There is a frequent need or desire in Spark to cancel already running Tasks. This has been recognized for a very long time (see, e.g., the ancient TODO comment in the DAGScheduler: "Cancel running tasks in the stage"), but we've never had more than an incomplete solution. Killing running Tasks at the Executor level has been implemented by interrupting the threads running the Tasks (taskThread.interrupt in o.a.s.scheduler.Task#kill.) Since https://github.com/apache/spark/commit/432201c7ee9e1ea1d70a6418cbad1c5ad2653ed3 addressing https://issues.apache.org/jira/browse/SPARK-1582, interrupting Task threads in this way has only been possible if interruptThread is true, and that typically comes from the setting of the interruptOnCancel property in the JobGroup, which in turn typically comes from the setting of spark.job.interruptOnCancel. Because of concerns over https://issues.apache.org/jira/browse/HDFS-1208 and the possibility of nodes being marked dead when a Task thread is interrupted, the default value of the boolean has been "false" – i.e. by default we do not interrupt Tasks already running on Executor even when the Task has been canceled in the DAGScheduler, or the Stage has been abort, or the Job has been killed, etc.

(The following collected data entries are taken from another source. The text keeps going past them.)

Relaxed point defects in RuOsSi4 (Cmce)

Each is one defect in a periodic cell, named by the atoms that it adds and removes. Nearby atoms may have rearranged, and its site needn't be the most stable one. Unless it was free, the lattice is the bulk crystal's, which may come from another functional.

One Ru vacancy (Os12Ru11Si48, charge -4), loosely relaxed in r2SCAN:
71
Lattice="10.1423 0 0 5.0711 -4.0461 -8.1977 0 8.0922 -8.1977" pbc="T T T"
Si 8.799 4.381 -14.592
Si 11.447 4.443 -14.525
Si 6.453 4.462 -14.348
Si 13.926 4.459 -14.123
Os 10.181 2.478 -13.747
Si 6.365 2.263 -12.743
Si 13.897 2.269 -12.735
Ru 12.313 4.059 -12.251
Ru 7.984 4.034 -12.245
Si 6.367 5.821 -11.878
Si 3.779 5.875 -11.852
Si 8.841 1.794 -11.828
Si 11.453 1.814 -11.802
Os 5.057 1.551 -10.779
Os 10.137 5.593 -10.758
Si 8.849 -0.422 -10.451
Si 11.442 -0.411 -10.465
Si 6.354 3.669 -10.459
Si 3.761 3.668 -10.428
Si 6.347 -0.407 -10.052
Si 13.908 -0.408 -10.045
Si 8.856 3.643 -10.026
Si 11.432 3.684 -9.984
Os 10.154 1.532 -9.69
Os 5.057 5.637 -9.686
Si 8.819 -2.33 -8.67
Si 11.447 -2.258 -8.659
Si 3.759 1.804 -8.654
Si 6.366 1.801 -8.665
Si 8.884 5.851 -8.626
Si 1.462 6.048 -8.52
Ru 13.04 -4.042 -8.198
Ru 7.948 0.038 -8.232
Ru 12.314 -0.007 -8.194
Ru 2.893 4.005 -8.178
Ru 7.235 4.039 -8.201
Si 6.504 -1.986 -7.883
Si 13.953 -1.807 -7.771
Si 8.828 2.236 -7.754
Si 11.447 2.241 -7.733
Si 6.383 6.302 -7.73
Si 3.744 6.361 -7.722
Os 10.122 -1.587 -6.703
Os 5.076 2.508 -6.702
Os 10.096 6.549 -6.64
Si 3.781 0.393 -6.363
Si 6.357 0.366 -6.408
Si 8.84 4.448 -6.359
Si 1.276 4.458 -6.355
Si 8.828 0.377 -5.967
Si 11.426 0.379 -5.948
Si 3.778 4.461 -5.938
Si 6.369 4.455 -5.944
Os 5.064 -1.555 -5.621
Os 10.136 2.487 -5.62
Si 3.77 2.249 -4.573
Si 6.38 2.227 -4.586
Si 8.845 -1.835 -4.548
Si 11.431 -1.78 -4.503
Ru 2.897 0.016 -4.139
Ru 7.24 -0.022 -4.128
Ru 2.174 4.04 -4.095
Ru 7.96 4.05 -4.107
Si 8.824 1.778 -3.676
Si 1.286 1.78 -3.648
Os 5.104 1.565 -2.638
Si 8.851 -0.418 -2.263
Si 1.363 -0.395 -2.086
Si 6.371 -0.399 -1.868
Si 3.712 -0.34 -1.787
Os 10.09 1.544 -1.567

One Ru vacancy (Os12Ru11Si48, charge -3, atomic moments summing to 0.7 μB), loosely relaxed in r2SCAN:
71
Lattice="10.1423 0 0 5.0711 -4.0461 -8.1977 0 8.0922 -8.1977" pbc="T T T"
Si 8.811 4.385 -14.607
Si 11.449 4.446 -14.521
Si 6.428 4.456 -14.317
Si 13.924 4.456 -14.125
Os 10.202 2.473 -13.734
Si 6.357 2.257 -12.752
Si 13.897 2.264 -12.741
Ru 7.962 4.036 -12.286
Ru 12.318 4.058 -12.249
Si 6.36 5.825 -11.876
Si 8.842 1.797 -11.831
Si 11.463 1.811 -11.792
Si 3.773 5.87 -11.838
Os 5.056 1.551 -10.776
Os 10.11 5.583 -10.783
Si 8.858 -0.425 -10.461
Si 11.451 -0.406 -10.465
Si 6.349 3.658 -10.461
Si 3.762 3.669 -10.432
Si 6.351 -0.415 -10.052
Si 13.913 -0.407 -10.036
Si 8.842 3.634 -10.039
Si 11.421 3.691 -9.992
Os 15.172 -2.497 -9.749
Os 10.149 1.535 -9.687
Os 5.06 5.632 -9.684
Si 8.867 -2.317 -8.705
Si 11.465 -2.249 -8.664
Si 6.366 1.784 -8.661
Si 3.751 1.825 -8.649
Si 8.873 5.843 -8.642
Si 1.411 6.049 -8.58
Ru 7.955 -0.021 -8.224
Ru 12.316 0.01 -8.192
Ru 7.236 4.026 -8.204
Ru 2.89 4.086 -8.179
Si 6.481 -2.01 -7.835
Si 13.947 -1.801 -7.76
Si 8.824 2.222 -7.749
Si 11.448 2.261 -7.735
Si 6.402 6.295 -7.725
Si 3.808 6.365 -7.686
Os 10.119 -1.587 -6.709
Os 5.071 2.509 -6.704
Os 10.1 6.54 -6.663
Si 3.771 0.402 -6.352
Si 6.35 0.358 -6.404
Si 8.842 4.445 -6.363
Si 1.279 4.468 -6.349
Si 8.831 0.377 -5.959
Si 11.424 0.385 -5.946
Si 3.788 4.468 -5.926
Si 6.378 4.451 -5.94
Os 5.04 -1.548 -5.606
Os 10.136 2.49 -5.62
Si 8.835 -1.83 -4.564
Si 3.772 2.247 -4.568
Si 6.391 2.228 -4.594
Si 11.423 -1.784 -4.508
Ru 2.879 0.015 -4.105
Ru 7.245 -0.022 -4.131
Ru 2.172 4.04 -4.095
Ru 7.971 4.049 -4.107
Si 8.828 1.78 -3.667
Si 1.283 1.785 -3.639
Os 5.124 1.57 -2.648
Si 8.849 -0.419 -2.266
Si 1.345 -0.403 -2.101
Si 6.373 -0.401 -1.87
Si 3.728 -0.344 -1.779
Ru 7.968 0.002 -0.001

One Ru vacancy (Os12Ru11Si48, charge -5, atomic moments summing to 0.6 μB), loosely relaxed in r2SCAN:
71
Lattice="10.1423 0 0 5.0711 -4.0461 -8.1977 0 8.0922 -8.1977" pbc="T T T"
Si 8.8 4.408 -14.599
Si 11.447 4.46 -14.524
Si 6.438 4.474 -14.33
Si 13.921 4.466 -14.118
Os 10.18 2.483 -13.752
Si 6.368 2.263 -12.749
Si 13.893 2.266 -12.735
Ru 7.984 4.031 -12.255
Ru 12.307 4.05 -12.25
Si 6.368 5.818 -11.884
Si 8.838 1.792 -11.829
Si 11.451 1.813 -11.804
Si 3.77 5.876 -11.836
Os 5.058 1.545 -10.78
Os 10.112 5.586 -10.779
Si 11.444 -0.417 -10.466
Si 6.358 3.655 -10.461
Si 8.848 -0.433 -10.447
Si 3.758 3.658 -10.431
Si 6.352 -0.417 -10.049
Si 13.908 -0.415 -10.041
Si 8.85 3.631 -10.031
Si 11.427 3.69 -9.984
Os 10.156 1.532 -9.693
Os 5.069 5.612 -9.691
Si 8.826 -2.334 -8.654
Si 11.453 -2.255 -8.657
Si 3.759 1.808 -8.653
Si 6.373 1.797 -8.663
Si 8.88 5.847 -8.631
Si 1.46 6.053 -8.516
Ru 13.044 -4.043 -8.198
Ru 7.954 0.027 -8.222
Ru 12.315 -0.002 -8.202
Ru 2.897 4.014 -8.181
Ru 7.237 4.033 -8.198
Si 6.512 -2.002 -7.881
Si 13.953 -1.807 -7.765
Si 8.828 2.232 -7.752
Si 11.452 2.244 -7.734
Si 6.388 6.302 -7.736
Si 3.748 6.376 -7.737
Os 10.134 -1.56 -6.7
Os 5.078 2.512 -6.701
Os 10.088 6.552 -6.637
Si 3.779 0.405 -6.365
Si 6.356 0.362 -6.41
Si 1.279 4.466 -6.356
Si 8.835 4.453 -6.358
Si 8.828 0.388 -5.96
Si 11.435 0.394 -5.948
Si 3.775 4.478 -5.943
Si 6.371 4.464 -5.943
Os 5.045 -1.546 -5.608
Os 10.135 2.495 -5.62
Si 8.84 -1.831 -4.562
Si 6.383 2.225 -4.588
Si 3.772 2.255 -4.573
Si 11.439 -1.777 -4.5
Ru 2.906 0.026 -4.137
Ru 7.235 -0.024 -4.131
Ru 2.171 4.035 -4.097
Ru 7.964 4.048 -4.102
Si 8.824 1.775 -3.671
Si 1.292 1.775 -3.647
Os 5.104 1.562 -2.633
Si 8.848 -0.427 -2.267
Si 1.358 -0.416 -2.091
Si 6.37 -0.412 -1.867
Si 3.715 -0.359 -1.787
Os 10.092 1.537 -1.565

One Si vacancy (Os12Ru12Si47, charge -2, atomic moments summing to 1.5 μB), relaxed in r2SCAN:
71
Lattice="10.1423 0 0 5.0711 -4.0461 -8.1977 0 8.0922 -8.1977" pbc="T T T"
Si 11.334 4.462 -14.564
Si 6.459 4.475 -14.16
Si 13.912 4.464 -14.147
Os 10.186 2.459 -13.803
Si 6.371 2.253 -12.767
Si 13.915 2.253 -12.772
Ru 7.917 4.047 -12.271
Ru 12.328 4.033 -12.289
Si 8.847 1.821 -11.865
Si 6.364 5.85 -11.853
Si 11.441 1.791 -11.834
Si 3.768 5.853 -11.847
Os 5.072 1.528 -10.802
Os 10.138 5.57 -10.796
Si 11.438 -0.42 -10.46
Si 3.778 3.634 -10.455
Si 6.368 3.637 -10.473
Si 8.851 -0.432 -10.436
Si 6.366 -0.415 -10.039
Si 13.92 -0.414 -10.049
Si 8.85 3.617 -10.048
Si 11.437 3.633 -10.044
Os 5.056 -2.509 -9.713
Os 10.156 1.527 -9.694
Os 5.07 5.574 -9.707
Si 3.775 1.804 -8.667
Si 6.372 1.801 -8.666
Si 1.308 5.836 -8.664
Si 8.836 5.844 -8.669
Si 8.844 -2.286 -8.595
Si 11.427 -2.251 -8.632
Ru 7.96 0.007 -8.202
Ru 12.34 0.001 -8.21
Ru 2.898 4.049 -8.2
Ru 7.248 4.034 -8.205
Ru 2.155 8.056 -8.234
Si 6.393 -1.835 -7.729
Si 13.916 -1.811 -7.737
Si 8.841 2.242 -7.746
Si 11.457 2.249 -7.743
Si 3.79 6.343 -7.718
Si 6.361 6.305 -7.739
Os 10.16 -1.477 -6.671
Os 5.072 2.515 -6.703
Os 10.133 6.56 -6.707
Si 3.775 0.418 -6.359
Si 6.361 0.412 -6.368
Si 1.296 4.473 -6.362
Si 8.847 4.463 -6.369
Si 6.366 4.471 -5.952
Si 8.836 0.402 -5.919
Si 11.438 0.417 -5.947
Si 3.778 4.46 -5.941
Os 5.054 -1.512 -5.612
Os 10.145 2.521 -5.611
Si 8.81 -1.878 -4.648
Si 11.428 -1.805 -4.56
Si 6.369 2.246 -4.56
Si 3.773 2.255 -4.562
Ru 2.889 0.017 -4.099
Ru 7.237 0.005 -4.101
Ru 2.177 4.035 -4.094
Ru 7.966 4.05 -4.114
Si 8.837 1.795 -3.657
Si 1.294 1.797 -3.636
Os 5.077 1.534 -2.6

There are several issues resulting from this current state of affairs, and they each probably need to spawn their own JIRA issue and PR once we decide on an overall strategy here. Among those issues:
- Is HDFS-1208 still an issue, or has it been resolved adequately in the HDFS versions that Spark now supports so that we can set the default value of spark.job.interruptOnCancel to "true" or eliminate this boolean flag entirely?
- Even if interrupting Task threads is no longer an issue for HDFS, is it still enough of an issue for non-HDFS usage (e.g. Cassandra) so that we still need protection similar to what the current default value of spark.job.interruptOnCancel provides?
- If interrupting Task threads isn't safe enough, what should we do instead?
- Once we have a safe mechanism to stop and clean up after already executing Tasks, there is still the question of whether we should end executing Tasks. While that is likely a good thing to do in cases where individual Tasks are lightweight in terms of resource usage, at least in some cases not all running Tasks should be ended: https://github.com/apache/spark/pull/12436 That means that we probably need to continue to make allowing Task interruption configurable at the Job or JobGroup level (and we need better documentation explaining how and when to allow interruption or not.)
- There is one place in the current code (TaskSetManager#handleSuccessfulTask) that hard codes interruptThread to "true". This should be fixed, and similar misuses of killTask be denied in pull requests until this issue is adequately resolved.